Home > I You We Them Journeys Beyond Evil The Desk Killer in History and Today(71)

I You We Them Journeys Beyond Evil The Desk Killer in History and Today(71)
Author: Dan Gretton

Two committed suicide – Dr Lange (February 1945); Dr Meyer (May 1945).

Two were executed – Dr Schöngarth (March 1946); Dr Bühler (August 1948).

Three were interned, and then released – Dr Leibbrandt, Dr Stuckart and Dr Klopfer.

 

For the five who survived the war, their differential treatment and sentencing reveals a profoundly disturbing imbalance between judgement about the criminal responsibility involved in ‘direct’ killing and judgement regarding ‘desk’ killing. Schöngarth was clearly a mass murderer, a ‘direct’ killer (though, bizarrely, he was convicted and executed not for being the commander of Einsatzkommando zbV, responsible for the murder of thousands in eastern Galicia, nor for his senior role in the barbarities of Bad Rabka, but for his order to shoot a single Allied pilot, a POW who had crashed in the Netherlands in 1941).

 

But the desk killers were treated very differently.
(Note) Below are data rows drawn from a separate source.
crystal  space group  method  remark  formation enthalpy [eV/atom]
ordered HfZn0.5Cd0.5  P4/mmm  hybrid DFT (HSE06)  doubtful: it includes the strain energy of another functional's geometry  0.0
ordered Mg0.25Hg0.5Zn0.25Te  I-42m  PET-OMat-S (machine-learned potential)  -  -0.4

Computed values

compound  symmetry  functional  remark  result
Hg<sub>3</sub>O<sub>6</sub>W  P-1  r²SCAN+rVV10  -  formation energy -1.17 eV per atom
Cl<sub>14</sub>Cs<sub>2</sub>La<sub>3</sub>Y  Cmcm  r²SCAN+rVV10  -  ρ<sub>calc</sub> 3.61 g cm⁻³; E<sub>compound</sub> − E<sub>competing</sub> phases 48 meV per atom; cohesion energy 4.56 eV per atom
Cl<sub>6</sub>TeTl<sub>2</sub>  P2<sub>1</sub>/c  PBE  -  ρ<sub>calc</sub> 4.07 g cm⁻³; E<sub>compound</sub> − E<sub>competing</sub> phases -40 meV per atom; cohesion energy 2.54 eV per atom
AgTaTe<sub>3</sub>  Cmcm  r²SCAN  -  magnetic moment per atom 0.00 Bohr magnetons per atom
BaCl<sub>2</sub>S<sub>6</sub>V<sub>3</sub>  P321  r²SCAN+rVV10  -  ρ<sub>calc</sub> 3.67 g cm⁻³; E<sub>compound</sub> − E<sub>competing</sub> phases 100 meV per atom; cohesion energy 4.63 eV per atom
Fe<sub>2</sub>KS<sub>3</sub>  Cmcm  PBE  -  maximum local magnetic moment 2.27 μB; saturation magnetization 0.00 T; energy by which FM order is favored over the best competing order -207 meV per magnetic atom
HgLiO  I4/mmm  r²SCAN  -  calculated E<sub>g</sub> 1.74 eV
B<sub>2</sub>CoGeO<sub>6</sub>  R-3  r²SCAN+U  the magnetic order is undecided  magnetic moment per atom 0.30 Bohr magnetons per atom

Dr Stuckart – co-author of some the most antisemitic laws in modern European history, and a key figure in designing the ‘legal’ framework for the deportation and extermination of the Jews (and who you’ll also remember proposed compulsory sterilisation of the Mischlinge Jews at Wannsee) – at his trial in 1949, was sentenced to only three years ten months’ imprisonment, and then immediately released because of ‘time already served’. Even allowing for his poor health, this seems a staggeringly lenient sentence, especially given the fact that the judges specified in their verdict that

Without a doubt,13 the laws and decrees drafted or approved by Stuckart himself were a cornerstone of the plan to almost completely exterminate Jews … [he was one of the men] who participated from the peace and quiet of their ministry offices [but] are just as criminal.

 

Even after the full import of the Wannsee Conference had emerged, in 1950 a denazification court in Hanover merely declared him a Mitläufer (fellow traveller) and fined him 50,000 DM. Afterwards, he worked in local government, becoming treasurer for the town of Helmstedt, and then took a position in an institute to develop the Lower Saxony economy. He died in a car accident in 1953, and received a glowing obituary in the Frankfurter Zeitung, written by former colleagues from the Reich Interior Ministry: ‘The deceased was an upstanding and selfless man of exceptional talent who worked tirelessly …’

 

Dr Leibbrandt – Rosenberg’s deputy, who in October and November 1941 had met Heydrich and Himmler to discuss how more Jews could be included in the extermination programme and who, immediately after Wannsee, hosted a meeting to widen the definition of Mischlinge Jews in the occupied Eastern Territories – was interned at the end of the war. When interrogated, he initially claimed that he ‘could not remember the Wannsee Conference’. Charges against him were eventually dropped in 1950 and he was released from internment. A year later a denazification court in Kiel declared him ‘not incriminated’ and he returned to civilian life, working as a lobbyist for the city of Wilhelmshaven. Later in life he also was a representative for the steel company Salzgitter (set up by Goering in 1937, still going strong today, with sales of £7 billion in 2016), and, in his spare time, he also became an active member of the American Cultural Institute in Munich. He died peacefully in Bonn in June 1982, having lived to the ripe old age of eighty-two.

 

And the extreme antisemite Dr Klopfer, one of the most influential of all Nazi bureaucrats and Martin Bormann’s deputy, what became of him? He was arrested in 1946, having changed his identity to ‘Otto Kunz’, and was then interned in various camps for four years. When interrogated about his participation at Wannsee, he claimed that Heydrich had only talked about the ‘emigration of the Jews’, to which his investigator tartly replied, ‘Then you must have slept through the meeting.’ But again, in the growing Cold War of the post-war period, no war-crimes charges were brought against him by the US prosecutors, and his case was handed over to a denazification court in Nuremberg. Again, the verdict of this court was shockingly lenient, finding Klopfer to be a Minderbelastete (lesser offender), fining him 2,000 DM and giving him a probation period of three years. He was released in 1950, two years later he was working as a tax advisor and, by 1956, he’d resumed his career in law – opening a practice on Zinglerstrasse in Ulm.fn10 He continued to practise until his retirement, prospering and buying a farm in Langenburg. He was eighty-one when he died in January 1987, peacefully at home. A notice in the local Ulm newspaper marked the passing of the last participant of the Wannsee Conference with this sentence: ‘In memory of Dr Gerhard Klopfer, who passed away after a fulfilled life in the service of all those in his sphere of influence.’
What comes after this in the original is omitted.